== Work order ==
Please read the text on font handling below and state which version of Word it mentions together with the compatibility pack.

[[ Text under study, beginning ]]

Font Handling

Context

Fonts come up in docx4all (and docx4j):

- rendering the docx on the screen

- choice of fonts in drop down list

- rendering as HTML or PDF

Philosophy

Today, most docx documents are created using Microsoft applications: Word 2007, Word 2003 (with the compatibility pack) or Word 2008 (on the Mac).

Those applications use Microsoft's ClearType collection fonts by default (Calibria and Cambria). Those fonts are not readily available if you aren't using one of those programs (or other parts of the same versions of Office) or Vista.

We don't want to encourage the use of those fonts unless/until Microsoft makes them freely available. See this well-written post on the issues.

At the same time, docx4all is likely to be used to work on documents that people using Word 2007 will also work on.

So we don't particularly want to encourage people to use fonts available on their Mac or Linux box, which won't be familiar to Word 2007 users.

[[ Text under study, end ]]
[[ Dataset excerpt, beginning ]]

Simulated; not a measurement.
{"formula": "MgHgF6", "space_group": "R-3", "property": "magnetic ground state among collinear orders", "method": {"name": "r²SCAN", "program": "dft", "known_error": "On insulators without a U in our tests, it told rightly whether a magnet has a net moment or is an antiferromagnet in 124 of 135, missed measured ordered moments by 0.4 μB on average, and gave an order to 9 of 22 that really have none. Its competing phases and elements may have used any of our builds. Put on one zero, their energies agreed within 0.13 meV per atom in nine of ten, but about one magnetic run in fifty ended in another state."}, "notes": ["The moments are spins alone, and a site's is that within a sphere whose radius is about 0.4 of its atom's shortest bond.", "The values with spin–orbit coupling rest on a further run, with no atom moved and the spins started along c. All the others leave it out.", "The gap of a halide in r²SCAN is typically 25 to 35% too narrow, by our tests."], "caution": "Some of these results are doubtful; see the notes after them.", "structure": {"cell": {"a": 5.056, "c": 14.135}, "sites": [["Mg", "3a", 0, 0, 0], ["Hg", "3b", 0, 0, 0.5], ["F", "18f", 0.0078, 0.3496, 0.7474]], "relaxed_in": "r²SCAN", "starting_structure": "a calculated one from the Alexandria database"}, "values": {"magnetic_order": "ferromagnetic", "kind_of_order_is_decided_in_this_method": true, "net_moment_μB_per_formula_unit": 2.0, "magnetisation_T": 0.22, "site_moments_μB": {"Hg": 0.6, "F": 0.23}, "with_spin_orbit": {"sizes_of_spin_moments_μB": {"Hg": 0.6, "F": 0.22}, "net_spin_moment_μB_per_formula_unit": 1.96}, "without_it_on_the_same_k_points": {"sizes_of_spin_moments_μB": {"Hg": 0.6, "F": 0.23}, "net_spin_moment_μB_per_formula_unit": 2.0}, "list_of_orders": [{"order": "parallel spins", "energy_meV_per_magnetic_atom": 0}, {"order": "spins opposed in 1/3 of the Hg–Hg pairs at 5.06 Å and 1/6 at 5.54 Å", "energy_meV_per_magnetic_atom": 3.3}, {"order": "spins opposed in 2/3 of the Hg–Hg pairs at 5.06 Å and 1/3 at 5.54 Å", "energy_meV_per_magnetic_atom": 6.6}, {"order": "spins opposed in none of the Hg–Hg pairs at 5.06 Å and all at 5.54 Å", "energy_meV_per_magnetic_atom": 7.4}]}, "ground_state": {"method": "r²SCAN", "program": "dft", "energy_above_hull_meV_per_atom": 103}, "notes_on_the_results": {"notes": ["By their coarse meshes of k-points, the list's energies can be several meV off.", "This is the lowest state found from six collinear starts. The list's distances and energies, per Hg, are from rougher runs with fewer k-points, on the structure relaxed from parallel spins. With the full k-points, and relaxed only where that promised a gain, the best other state of short period (spins opposed in 2/3 of the pairs at 5.06 Å and 1/3 at 5.54 Å) lies 6.6 meV per Hg higher. An order that turns over less often, as with two layers up and two down, or unevenly, as with one spin in four, lies closer to parallel spins, at +3.2 meV per Hg with the full k-points, but isn't counted as the best other state. The list leaves out further states, from +8.7 up."]}}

[[ Dataset excerpt, end ]]

== Result of this task ==
Word 2003